I was intrigued by the idea of a ya fiction that involved the topic of teenage pregnancy and abortion. It took some guts to tackle those topics, especially since there are not alot of YA books out there that do. ⁠⠀

What I didn’t like:

All of the characters felt flat. There was no development on Veronica in the beginning of the story, so it was hard to connect with her or understand the reasoning behind her decisions. After the initial discovery of her boyfriends betrayal, his character seemed pointless. I now realize that the purpose of his character was to shed light on reproductive coercion (which was a completely new concept for me and is really important for women to know about), but the way he was portrayed made it hard to take his character seriously.

Final Thoughts:

I’m not quite sure if I would recommend this book in general. It’s a fast read, so maybe you are willing to give it a shot. Looking at Goodreads, readers either loved it or hated it.

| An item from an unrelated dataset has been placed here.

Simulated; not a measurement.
{"material": "amorphous Si₅₃Zn₃₈B₉ oxide", "family": "silicate glasses and oxynitrides", "design": {"base": "Si", "second": "Zn", "second_percent": 38, "third": "B", "third_percent": 9, "fourth": null, "fourth_percent": 0, "nitrogen": 0}, "nominal_atomic_percent": {"B": 3.5, "O": 61.17, "Si": 20.58, "Zn": 14.76}, "method": "One cell of this glass, which learned potentials quenched from the melt and DFT then relaxed. One cell's values scatter about the glass's. Springs kept the hot anions from pairing. So fast a quench leaves more disorder than a real glass has, and the composition may really crystallise or unmix. VASP then calculated the cells in r²SCAN+rVV10 at one k-point, without spin. A learned potential proposes how the ions follow a strain or a field, and directions in which it slides are pinned. That can leave one cell's modulus a fifth too high. The moduli are Voigt's averages, an upper bound. Neighbours are counted within 1.32 times the cation's usual distance to its three nearest anions, and their means are over the cations. The mean bond length averages each kind of bond's median. The formation energy is from the elements' crystals and molecules, with no correction. The electrons' responses are plain r²SCAN's. The spectrum is of independent electrons on a finer mesh, with the empty bands raised by HSE06's shift. Tauc's line is fitted where α is 30,000 to 200,000 per cm, and no gap is given where it ends well below the cells' lowest transitions. The index is at 633 nm, from ε∞ in a finite field, with that spectrum's dispersion.", "check_against_measurements": {"summary": "Against measurements on dense films and bulk glasses of oxides and oxynitrides, this method's mean error, and its root-mean-square error in a change, were: density 1% low and 5% (45 cases); Young's modulus 18% low and 21% (29 cases); index 1% high and 3% (34 cases); dielectric constant κ 3% low and 37% (76 cases); Tauc gap 13% low and 23% (31 cases, and 1 with no value). Over amorphous materials of all sorts, they were 1% high and 2% for 50 bond lengths, and 1% high and 13% for 53 coordination numbers. No formation energy or thermal conductivity was compared.", "properties": {"density": {"bar": "met", "least_change_taken_as_resolved": "12%"}, "Young's modulus": {"bar": "missed, with an error in a change of 21% (23% among films), against a bar of 11% and 64% for predicting no change", "least_change_taken_as_resolved": "26%"}, "refractive index": {"bar": "missed, with an error in a change of 4.1% among films, against a bar of 3.5% and 19% for predicting no change", "least_change_taken_as_resolved": "7%"}, "dielectric constant κ": {"bar": "missed, with an error in a change of 37% (45% among films), against a bar of 15% and 90% for predicting no change", "least_change_taken_as_resolved": "57%"}, "Tauc gap": {"bar": "missed, with an error in a change of 23%, against a bar of 9% and 39% for predicting no change", "least_change_taken_as_resolved": "26%"}, "mean bond length": {"bar": "missed, with an error in a change of 2.7% among films, against a bar of 2% and 22% for predicting no change", "least_change_taken_as_resolved": "4%"}, "mean coordination number": {"bar": "missed, with an error in a change of 13% (15% among films), against a bar of 10% and 69% for predicting no change", "least_change_taken_as_resolved": "17%"}}}, "atoms_in_the_cell": {"B": 4, "O": 61, "Si": 20, "Zn": 15}, "density_g_per_cm3": 3.306, "youngs_modulus_gpa": 77.926, "mean_coordination": 4.0, "mean_bond_length_angstrom": 1.758, "formation_energy_ev_per_atom": -2.481, "static_dielectric_constant": 6.992, "refractive_index": 1.626, "bulk_modulus_gpa": 54.213, "shear_modulus_gpa": 30.912, "electronic_dielectric_constant": 2.603, "hse06_gap_between_levels_at_gamma_ev": 4.868, "failures": [], "structure_from_the_learned_potential": {"cubic_cell_side_angstrom": 10.956, "positions_angstrom": {"B": [[8.66, 3.057, 7.225], [5.731, 5.079, 1.347], [1.26, 2.243, 5.014], [7.179, 4.924, 6.481]], "O": [[7.985, 4.261, 7.453], [1.988, 1.513, 4.048], [7.498, 9.078, 3.339], [9.807, 7.255, 3.461], [6.823, 6.43, 3.552], [10.622, 10.494, 4.143], [1.502, 8.928, 10.554], [6.7, 4.224, 1.792], [3.454, 3.924, 10.611], [10.025, 6.43, 7.915], [2.98, 5.549, 5.941], [1.486, 10.079, 6.0], [8.643, 9.378, 0.233], [8.482, 10.247, 8.789], [2.289, 3.05, 5.695], [7.385, 6.263, 6.402], [5.81, 5.987, 0.391], [2.892, 7.384, 1.251], [4.466, 4.805, 1.981], [0.77, 6.959, 5.889], [0.149, 3.164, 4.233], [9.035, 2.696, 5.977], [10.61, 10.814, 10.481], [2.421, 10.033, 8.408], [4.975, 1.791, 6.366], [8.537, 3.964, 3.746], [5.809, 0.518, 1.286], [8.087, 8.658, 6.635], [0.484, 1.578, 1.517], [7.838, 7.047, 9.67], [3.188, 4.01, 8.037], [2.052, 0.627, 10.488], [10.176, 5.064, 1.855], [10.853, 2.404, 10.114], [1.738, 9.519, 2.207], [9.86, 5.175, 5.506], [5.364, 0.754, 8.728], [8.979, 2.287, 8.273], [3.951, 9.681, 10.613], [0.259, 7.453, 1.263], [3.773, 2.173, 1.508], [0.791, 4.621, 7.157], [0.468, 1.489, 5.916], [8.487, 1.225, 10.577], [2.718, 7.348, 4.05], [5.125, 8.367, 2.772], [4.203, 10.408, 6.544], [2.1, 4.305, 1.995], [5.409, 2.165, 3.544], [8.595, 6.947, 1.139], [3.022, 8.111, 6.59], [6.325, 8.528, 0.294], [3.842, 6.362, 9.514], [4.063, 0.054, 3.246], [6.323, 4.213, 5.736], [6.934, 0.002, 6.751], [5.891, 8.169, 5.303], [5.5, 4.49, 8.819], [5.818, 7.845, 7.926], [8.748, 3.995, 10.294], [9.728, 10.601, 6.568]], "Si": [[2.506, 10.068, 10.005], [9.03, 10.64, 10.245], [6.336, 7.94, 3.761], [3.421, 3.725, 1.255], [1.59, 8.34, 1.089], [5.393, 0.426, 7.172], [8.299, 10.164, 7.186], [3.947, 4.783, 9.319], [6.708, 7.77, 6.644], [4.795, 1.22, 2.378], [10.821, 5.88, 6.692], [9.237, 2.513, 9.861], [0.097, 10.901, 5.686], [2.789, 9.671, 6.901], [2.299, 4.289, 6.71], [10.007, 6.687, 1.953], [2.378, 7.025, 5.598], [9.675, 3.656, 4.837], [7.817, 7.937, 0.054], [0.569, 1.138, 10.905]], "Zn": [[3.418, 9.127, 3.178], [2.92, 6.042, 2.646], [6.558, 3.682, 3.757], [8.413, 4.584, 1.186], [9.356, 9.143, 3.765], [8.883, 5.552, 9.066], [6.323, 9.716, 1.852], [5.961, 6.456, 9.21], [4.475, 7.616, 0.107], [3.831, 1.501, 4.794], [8.483, 6.049, 4.305], [1.121, 0.271, 2.87], [0.416, 3.446, 2.259], [5.291, 3.373, 7.296], [5.285, 0.088, 10.424]]}}, "structure_relaxed_by_dft": {"cubic_cell_side_angstrom": 10.877, "positions_angstrom": {"B": [[8.576, 2.969, 7.149], [5.663, 5.133, 1.402], [1.288, 2.211, 4.985], [7.057, 4.894, 6.509]], "O": [[7.916, 4.174, 7.4], [2.004, 1.477, 4.012], [7.436, 8.921, 3.379], [9.796, 7.183, 3.396], [6.738, 6.28, 3.625], [10.543, 10.411, 4.117], [1.509, 8.887, 10.374], [6.607, 4.211, 1.758], [3.431, 3.976, 10.577], [9.908, 6.387, 7.885], [2.924, 5.508, 5.879], [1.542, 9.981, 5.912], [8.708, 9.27, 0.241], [8.396, 10.093, 8.725], [2.319, 2.997, 5.677], [7.1, 6.225, 6.708], [5.749, 6.118, 0.52], [2.78, 7.294, 1.226], [4.406, 4.826, 2.042], [0.72, 6.917, 5.855], [0.181, 3.149, 4.22], [8.935, 2.616, 5.892], [10.598, 10.759, 10.278], [2.527, 10.084, 8.319], [4.978, 1.774, 6.367], [8.506, 3.88, 3.638], [5.849, 0.524, 1.259], [8.037, 8.562, 6.486], [0.439, 1.565, 1.482], [7.714, 7.009, 9.597], [3.154, 4.015, 8.007], [2.095, 0.674, 10.42], [10.103, 5.028, 1.77], [10.79, 2.434, 10.008], [1.674, 9.455, 2.125], [9.71, 5.123, 5.479], [5.4, 0.593, 8.681], [8.91, 2.193, 8.192], [3.932, 9.585, 10.603], [0.161, 7.452, 1.091], [3.756, 2.178, 1.507], [0.741, 4.557, 7.08], [0.486, 1.465, 5.891], [8.452, 1.173, 10.513], [2.666, 7.357, 4.045], [5.077, 8.227, 2.72], [4.242, 10.319, 6.386], [2.057, 4.276, 2.027], [5.39, 2.126, 3.528], [8.447, 6.889, 1.154], [3.003, 8.02, 6.625], [6.317, 8.679, 0.237], [3.836, 6.39, 9.43], [4.073, 0.01, 3.17], [6.255, 4.207, 5.683], [6.964, 0.012, 6.632], [5.752, 8.048, 5.286], [5.481, 4.51, 8.78], [5.777, 8.168, 7.944], [8.629, 3.932, 10.201], [9.743, 10.452, 6.577]], "Si": [[2.549, 10.044, 9.919], [9.017, 10.527, 10.144], [6.244, 7.801, 3.764], [3.393, 3.727, 1.291], [1.526, 8.294, 0.991], [5.422, 0.38, 7.109], [8.279, 10.046, 7.113], [3.927, 4.795, 9.271], [6.588, 7.791, 6.648], [4.798, 1.205, 2.319], [10.693, 5.833, 6.656], [9.165, 2.468, 9.773], [0.143, 10.795, 5.649], [2.843, 9.609, 6.833], [2.267, 4.25, 6.672], [9.918, 6.648, 1.862], [2.332, 6.996, 5.585], [9.598, 3.591, 4.787], [7.755, 7.916, 0.048], [0.595, 1.163, 10.783]], "Zn": [[3.365, 9.059, 3.119], [2.836, 6.017, 2.675], [6.483, 3.682, 3.739], [8.327, 4.508, 1.16], [9.292, 9.039, 3.801], [8.707, 5.484, 8.972], [6.295, 9.693, 1.975], [5.827, 6.605, 9.073], [4.42, 7.616, 0.207], [3.853, 1.463, 4.768], [8.481, 5.946, 4.128], [1.106, 0.27, 2.825], [0.377, 3.412, 2.225], [5.252, 3.345, 7.293], [5.541, 10.601, 10.302]]}}, "run_times": ["melt and quench on the learned potential PET-MAD-S 1.6, 5 runs (100 to 103 atoms): 7,271 to 8,319 s each on 4 vCPUs (AMD EPYC).", "r²SCAN+rVV10 relaxation in VASP, 6 runs (98 to 103 atoms): 591 to 2,448 s each on 16 vCPUs (AMD EPYC).", "r²SCAN response to a field in VASP, 4 runs (98 to 103 atoms): 847 to 2,082 s each on 16 vCPUs (AMD EPYC, Intel Xeon).", "r²SCAN+rVV10 force constants in VASP, 4 runs (98 to 103 atoms): 903 to 1,149 s each on 16 vCPUs (AMD EPYC, Intel Xeon).", "r²SCAN+rVV10 elastic constants in VASP, 6 runs (98 to 103 atoms): 1,587 to 2,185 s each on 16 vCPUs (AMD EPYC, Intel Xeon).", "HSE06 levels in VASP, 4 runs (98 to 103 atoms): 134 to 297 s each on 16 vCPUs (AMD EPYC, Intel Xeon).", "r²SCAN optical spectrum in VASP, 4 runs (98 to 103 atoms): 550 to 1,026 s each on 16 vCPUs (AMD EPYC, Intel Xeon).", "melt and quench on the learned potential PET-MAD-S 1.6 (98 atoms): 2,385 s on 16 vCPUs (AMD EPYC).", "r²SCAN response to a field in VASP (again, by damped steps, as the Born charges had missed their sum rule) (98 atoms): 2,006 s on 16 vCPUs (AMD EPYC)."]}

The title is misleading because the pregnancy and the actual abortion part play such a small part in the story. I wish this book had taken advantage of the opportunity to help teen readers explore how teen pregnancy is life changing, how to deal with family involvement, and planning for the future based on their decision.

Refinery 29 did an interview with the authors and it definitely made me consider the author’s viewpoints on the book. If anything, this book could be a springboard for discussing things like access to legal abortions and reproductive coercion.